Excerpt to read START

This Power Skill uses the AutoML trained vision model output from the Azure Machine Learning Data Labelling project
The Data Labelling functionality of AML is an AutoML process that, if the project is running, will automatically select
a model architecture, split your datasets and train your model. If you further label more data, the model will be re-
trained and the best performing model will be published. This PowerSkill has a parameter, namely GET_LATEST_MODEL
that
will connect to your AML workspace at startup to see whether a better performing model is available, and if there is,
will download it and use it for inference.
This skill is ideal for:
- Exploring your data to quickly classify images during your data exploration phase
- Using in conjunction with Custom Vision Classification to further classify and extract insights from your data
- Working with video where individual keyframes are extracted for analysis
- Creating an interactive vision ML project where are you label and train more models, the PowerSkill downloads your latest and best model automatically for inference
In addition to the common requirements described in the root README.md file, this Power Skill requires access to an AML Workspace and data labelling project. This PowerSkill will download your latest model from a running AML data labelling project, which means you can test changes quickly with an interactive pipeline.

Excerpt to read END

● Problem details
Use the text on the AutoML vision Power Skill to answer these short questions, marking your answers (a), (b) and (c).
(a) Which parameter makes the skill connect to the AML workspace at startup to see whether a better performing model is available?
(b) What is extracted from video for analysis?
(c) In which file are the common requirements described?

Data section START

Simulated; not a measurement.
{"material": "Pd(111) on TiO₂-ended BaTiO₃(001) (cubic perovskite structure)", "family": "metal films on oxides and halides", "design": {"metal": "Pd(111)", "substrate": "BaTiO3(001):TiO2"}, "interface": "Pd(111) on TiO₂-ended BaTiO₃(001) (cubic perovskite structure)", "metal_structure": "fcc", "model": "A clean film on a clean face, at 0 K. It is strained to a common cell with at least six of its atoms to a layer, and never to a smaller one or a multiple of that, even where the two lattices match, so it usually meets the face at many different sites. The work of adhesion is the work to part them, or twice the metal's surface energy if that is less. The contact angle follows from it by the Young–Dupré equation.", "method": "r²SCAN+rVV10 with PAW at 450 eV, in the DFT code. The learned potential PET-MAD searched for the face's reconstruction and the film's placing, and DFT relaxed the lowest that it found, with the ceramic's lower half held and the film's outer layers rigid. There is no dipole correction. Each material's crystal and surface energy, and an insulator's band edges, were calculated once beforehand, and aren't among this design's timed runs.", "check_against_measurements": {"summary": "The work of adhesion was compared with published wetting, mostly read at second hand (Harding 1970, Ogino 1973, Li 1992, Gladkikh 2015, and others). Nearly all is of liquid drops, whose works were divided by 0.78, the median ratio of the liquids' measured tensions to the calculated surface energies. On 46 pairs, changes were 0.73 J/m² off, against 0.84 for predicting none, but changes of substrate alone were no better than predicting none, and Fe, Co and Ni on silica came out about 1 J/m² too low. So the least change is supported only for a change of metal. A single contact angle, fitted to all pairs, does better, at 0.60. Pairs that reacted in the laboratory were left out, though some are allowed here, such as Ti on MgO. The angle was not scored, and the height and the barrier are unchecked. Three pairs that were found later, on Y₂O₃ and BaTiO₃, were missed by 0.4 to 0.6 J/m², and leave those figures nearly as they are. Only 16 of the listed crystals were compared, so the rest are unchecked, as are films of Sb, Bi and compounds.", "properties": {"work of adhesion": {"bar": "missed, with an error in a change of 0.73 J/m² where at most 0.45 was allowed, and 73% of signs right where 80% were needed", "least_change_taken_as_resolved": "0.8 J/m²"}}, "failed": {"a work of adhesion's change between two substrates": "an error in a change of 0.68 J/m², against a bar of 0.45 and 0.60 for predicting no change"}}, "warnings": ["A barrier below about 1 eV may be no barrier at all, since r²SCAN's Fermi level stops near its own conduction edge, which lies up to 0.8 eV below HSE06's.", "There is no Hubbard U, and no spin unless the metal is a magnet, so electrons that pass to the oxide's cations are poorly described."], "work_of_adhesion_J_per_m2": 1.49, "work_to_part_J_per_m2": 1.49, "work_to_part_before_sides_relax_J_per_m2": 1.68, "work_to_part_by_PET_MAD_J_per_m2": 1.02, "contact_angle_degrees": 102, "metal_surface_energy_J_per_m2": 1.89, "ceramic_surface_energy_mean_of_both_faces_J_per_m2": 1.28, "first_layer_above_highest_ceramic_atom_angstrom": 2.21, "first_layer_to_nearest_ceramic_atom": {"Pd–Ba": {"least_angstrom": 4.26, "mean_angstrom": 4.5}, "Pd–O": {"least_angstrom": 2.23, "mean_angstrom": 2.45}, "Pd–Ti": {"least_angstrom": 2.55, "mean_angstrom": 2.83}}, "in_the_top_angstrom_of_a_cell_of_the_bare_face": "2 O and 1 Ti", "area_angstrom2": 79.3, "film_principal_strains": [0.0233, -0.0153], "angle_as_laid_between_film_shortest_in_plane_bond_and_face_shortest_repeat_degrees": 14.0, "k_mesh": [5, 2, 1], "electron_barrier_with_HSE06_edges_eV": 0.5, "ceramic_HSE06_gap_on_its_mesh_eV": 3.25, "barrier_range_over_the_middle_atoms_eV": 0.47, "barrier_definition": "The bulk's HSE06 conduction edge, lined up on the electrostatic potential at the slab's middle atoms, less the slab's r²SCAN+rVV10 Fermi level. The range is the span of those atoms' line-ups. That span is between single sites of a thin, relaxed slab, and isn't the mean's error. In 173 test designs the innermost atoms alone moved the mean by at most about 0.25 eV.", "bulk_HSE06_and_r2SCAN_edges_seconds_on_16_CPUs": 14, "structure_relaxed_by_PET_MAD": {"cell_angstrom": [[3.982, 3.982, 0.0], [-7.965, 11.947, 0.0], [0.0, 0.0, 30.017]], "elements": ["Ba", "Ba", "Ba", "Ba", "Ba", "O", "O", "O", "O", "O", "Ti", "Ti", "Ti", "Ti", "Ti", "O", "O", "O", "O", "O", "O", "O", "O", "O", "O", "Ba", "Ba", "Ba", "Ba", "Ba", "O", "O", "O", "O", "O", "Ti", "Ti", "Ti", "Ti", "Ti", "O", "O", "O", "O", "O", "O", "O", "O", "O", "O", "Ba", "Ba", "Ba", "Ba", "Ba", "O", "O", "O", "O", "O", "Ti", "Ti", "Ti", "Ti", "Ti", "O", "O", "O", "O", "O", "O", "O", "O", "O", "O", "Pd", "Pd", "Pd", "Pd", "Pd", "Pd", "Pd", "Pd", "Pd", "Pd", "Pd", "Pd", "Pd", "Pd", "Pd", "Pd", "Pd", "Pd", "Pd", "Pd", "Pd", "Pd", "Pd", "Pd", "Pd", "Pd", "Pd", "Pd", "Pd", "Pd", "Pd", "Pd", "Pd", "Pd", "Pd", "Pd", "Pd", "Pd", "Pd", "Pd", "Pd", "Pd", "Pd", "Pd", "Pd", "Pd", "Pd", "Pd"], "positions_angstrom": [[-3.976, 7.972, 5.522], [-3.976, 11.954, 5.522], [0.006, 0.007, 5.522], [0.006, 3.989, 5.522], [0.006, 7.972, 5.522], [-1.995, 9.952, 5.5], [-5.978, 9.952, 5.5], [1.987, 1.987, 5.5], [1.987, 5.97, 5.5], [-1.995, 5.97, 5.5], [-1.978, 9.97, 7.386], [-5.96, 9.97, 7.386], [2.004, 2.006, 7.386], [2.004, 5.988, 7.386], [-1.978, 5.988, 7.386], [-3.99, 9.952, 7.413], [-3.99, 13.934, 7.413], [-0.008, 1.987, 7.413], [-0.008, 5.969, 7.413], [-0.008, 9.952, 7.413], [-1.995, 7.957, 7.413], [-1.995, 11.939, 7.413], [-5.978, 11.939, 7.413], [1.987, 3.974, 7.413], [-1.995, 3.974, 7.413], [-3.982, 7.965, 9.457], [-3.982, 11.947, 9.457], [0.0, 0.0, 9.457], [0.0, 3.982, 9.457], [0.0, 7.965, 9.457], [-1.991, 9.956, 9.457], [-5.974, 9.956, 9.457], [1.991, 1.991, 9.457], [1.991, 5.974, 9.457], [-1.991, 5.974, 9.457], [-1.919, 9.896, 11.399], [-5.915, 9.889, 11.396], [2.042, 1.925, 11.394], [2.041, 5.903, 11.413], [-1.933, 5.91, 11.421], [-4.032, 9.992, 11.459], [-4.035, 13.958, 11.454], [-0.044, 2.016, 11.449], [-0.041, 6.002, 11.463], [-4.028, 6.012, 11.449], [-2.013, 8.031, 11.456], [-2.012, 12.004, 11.453], [-6.006, 11.997, 11.451], [1.968, 4.027, 11.455], [-2.016, 4.04, 11.462], [-3.941, 7.976, 13.492], [-3.979, 11.929, 13.461], [-7.955, 11.932, 13.47], [-0.006, 3.945, 13.48], [0.02, 7.96, 13.5], [-1.994, 9.999, 13.493], [-6.002, 9.974, 13.489], [1.975, 1.995, 13.497], [1.989, 5.978, 13.474], [-2.024, 6.033, 13.475], [-1.918, 9.979, 15.394], [-5.962, 9.915, 15.386], [-5.924, 13.886, 15.395], [2.001, 5.848, 15.394], [-1.907, 5.9, 15.402], [-4.085, 9.891, 15.505], [-4.011, 14.088, 15.5], [-0.059, 1.887, 15.535], [-0.031, 6.015, 15.389], [-0.022, 10.17, 15.534], [-1.934, 8.12, 15.542], [-2.19, 11.992, 15.5], [-5.874, 12.004, 15.498], [1.885, 3.995, 15.439], [-2.016, 4.065, 15.461], [3.271, 7.668, 17.831], [3.945, 5.073, 17.692], [-3.425, 14.288, 17.678], [-0.598, 13.606, 17.691], [-0.022, 10.855, 17.688], [0.636, 8.247, 17.841], [5.255, 9.654, 17.902], [5.914, 7.058, 17.782], [-1.405, 16.233, 17.679], [1.346, 15.625, 17.664], [1.981, 12.804, 17.759], [2.634, 10.243, 17.927], [3.756, 9.143, 20.116], [4.435, 6.498, 20.038], [-2.89, 15.786, 19.964], [-0.221, 15.147, 19.964], [0.403, 12.46, 19.992], [1.065, 9.832, 20.069], [1.77, 7.176, 20.092], [6.446, 8.499, 20.056], [-0.9, 17.768, 19.991], [-2.216, 13.163, 19.956], [2.392, 14.467, 19.969], [3.085, 11.829, 20.09], [4.226, 10.679, 22.27], [4.89, 8.024, 22.27], [5.554, 5.37, 22.27], [0.244, 16.653, 22.27], [0.908, 13.998, 22.27], [1.571, 11.343, 22.27], [2.235, 8.688, 22.27], [2.899, 6.033, 22.27], [3.562, 3.378, 22.27], [-1.747, 14.662, 22.27], [-1.084, 12.007, 22.27], [-0.42, 9.352, 22.27], [3.341, 7.582, 24.517], [4.005, 4.927, 24.517], [-3.296, 14.219, 24.517], [-0.641, 13.556, 24.517], [0.023, 10.901, 24.517], [0.686, 8.246, 24.517], [5.332, 9.573, 24.517], [5.996, 6.918, 24.517], [-1.305, 16.21, 24.517], [1.35, 15.547, 24.517], [2.014, 12.892, 24.517], [2.678, 10.237, 24.517]]}, "structure_relaxed_by_DFT": {"cell_angstrom": [[3.982, 3.982, 0.0], [-7.965, 11.947, 0.0], [0.0, 0.0, 30.017]], "elements": ["Ba", "Ba", "Ba", "Ba", "Ba", "O", "O", "O", "O", "O", "Ti", "Ti", "Ti", "Ti", "Ti", "O", "O", "O", "O", "O", "O", "O", "O", "O", "O", "Ba", "Ba", "Ba", "Ba", "Ba", "O", "O", "O", "O", "O", "Ti", "Ti", "Ti", "Ti", "Ti", "O", "O", "O", "O", "O", "O", "O", "O", "O", "O", "Ba", "Ba", "Ba", "Ba", "Ba", "O", "O", "O", "O", "O", "Ti", "Ti", "Ti", "Ti", "Ti", "O", "O", "O", "O", "O", "O", "O", "O", "O", "O", "Pd", "Pd", "Pd", "Pd", "Pd", "Pd", "Pd", "Pd", "Pd", "Pd", "Pd", "Pd", "Pd", "Pd", "Pd", "Pd", "Pd", "Pd", "Pd", "Pd", "Pd", "Pd", "Pd", "Pd", "Pd", "Pd", "Pd", "Pd", "Pd", "Pd", "Pd", "Pd", "Pd", "Pd", "Pd", "Pd", "Pd", "Pd", "Pd", "Pd", "Pd", "Pd", "Pd", "Pd", "Pd", "Pd", "Pd", "Pd"], "positions_angstrom": [[-3.976, 7.972, 5.522], [-3.976, 11.954, 5.522], [0.006, 0.007, 5.522], [0.006, 3.989, 5.522], [0.006, 7.972, 5.522], [-1.995, 9.952, 5.5], [-5.978, 9.952, 5.5], [1.987, 1.987, 5.5], [1.987, 5.97, 5.5], [-1.995, 5.97, 5.5], [-1.978, 9.97, 7.386], [-5.96, 9.97, 7.386], [2.004, 2.006, 7.386], [2.004, 5.988, 7.386], [-1.978, 5.988, 7.386], [-3.99, 9.952, 7.413], [-3.99, 13.934, 7.413], [-0.008, 1.987, 7.413], [-0.008, 5.969, 7.413], [-0.008, 9.952, 7.413], [-1.995, 7.957, 7.413], [-1.995, 11.939, 7.413], [-5.978, 11.939, 7.413], [1.987, 3.974, 7.413], [-1.995, 3.974, 7.413], [-3.982, 7.965, 9.457], [-3.982, 11.947, 9.457], [0.0, 0.0, 9.457], [0.0, 3.982, 9.457], [0.0, 7.965, 9.457], [-1.991, 9.956, 9.457], [-5.974, 9.956, 9.457], [1.991, 1.991, 9.457], [1.991, 5.974, 9.457], [-1.991, 5.974, 9.457], [-1.923, 9.9, 11.408], [-5.914, 9.896, 11.404], [2.046, 1.932, 11.404], [2.048, 5.916, 11.417], [-1.928, 5.92, 11.419], [-4.034, 9.991, 11.449], [-4.035, 13.962, 11.444], [-0.045, 2.019, 11.443], [-0.047, 6.007, 11.455], [-4.033, 6.009, 11.446], [-2.018, 8.023, 11.449], [-2.018, 12.0, 11.444], [-6.007, 11.995, 11.443], [1.964, 4.031, 11.451], [-2.018, 4.038, 11.451], [-3.959, 7.979, 13.501], [-3.987, 11.938, 13.471], [-7.962, 11.939, 13.48], [-0.002, 3.963, 13.487], [0.018, 7.978, 13.513], [-2.012, 9.997, 13.462], [-6.004, 9.975, 13.459], [1.978, 2.003, 13.462], [1.985, 6.005, 13.449], [-2.027, 6.025, 13.456], [-1.944, 9.97, 15.372], [-5.973, 9.93, 15.37], [-5.953, 13.899, 15.378], [2.011, 5.888, 15.377], [-1.91, 5.94, 15.384], [-4.077, 9.915, 15.472], [-4.014, 14.064, 15.469], [-0.035, 1.946, 15.456], [-0.031, 6.013, 15.35], [-0.043, 10.125, 15.479], [-1.971, 8.08, 15.468], [-2.161, 11.989, 15.454], [-5.914, 12.001, 15.448], [1.924, 4.019, 15.392], [-2.021, 4.065, 15.472], [3.233, 7.676, 17.732], [3.904, 5.07, 17.638], [-3.442, 14.294, 17.622], [-0.627, 13.62, 17.647], [-0.039, 10.884, 17.618], [0.613, 8.272, 17.723], [5.217, 9.663, 17.814], [5.881, 7.063, 17.718], [-1.428, 16.254, 17.627], [1.324, 15.627, 17.6], [1.962, 12.838, 17.716], [2.614, 10.264, 17.851], [3.757, 9.13, 20.035], [4.429, 6.497, 19.964], [-2.889, 15.776, 19.908], [-0.213, 15.139, 19.907], [0.411, 12.442, 19.938], [1.072, 9.816, 19.991], [1.769, 7.172, 20.006], [6.448, 8.496, 19.979], [-0.9, 17.76, 19.928], [-2.21, 13.152, 19.896], [2.402, 14.454, 19.909], [3.104, 11.82, 20.014], [4.241, 10.663, 22.192], [4.905, 8.008, 22.192], [5.569, 5.353, 22.192], [0.259, 16.636, 22.192], [0.923, 13.982, 22.192], [1.586, 11.327, 22.192], [2.25, 8.672, 22.192], [2.914, 6.017, 22.192], [3.578, 3.362, 22.192], [-1.732, 14.645, 22.192], [-1.068, 11.99, 22.192], [-0.405, 9.335, 22.192], [3.356, 7.565, 24.439], [4.02, 4.91, 24.439], [-3.281, 14.203, 24.439], [-0.626, 13.539, 24.439], [0.038, 10.884, 24.439], [0.702, 8.229, 24.439], [5.348, 9.557, 24.439], [6.011, 6.902, 24.439], [-1.29, 16.194, 24.439], [1.365, 15.53, 24.439], [2.029, 12.875, 24.439], [2.693, 10.22, 24.439]]}, "run_times": ["search of a film's placings with PET-MAD (123 atoms): 119 s on 16 vCPUs (AMD EPYC).", "r²SCAN+rVV10 relaxation of a slab, 5 runs (48 to 123 atoms): 44 to 443 s each on 16 vCPUs (AMD EPYC, Intel Xeon).", "r²SCAN+rVV10 levels of a slab (123 atoms): 201 s on 16 vCPUs (Intel Xeon)."]}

Data section END

● Task solution
(a) GET_LATEST_MODEL
(b) Individual keyframes
(c) The root README.md file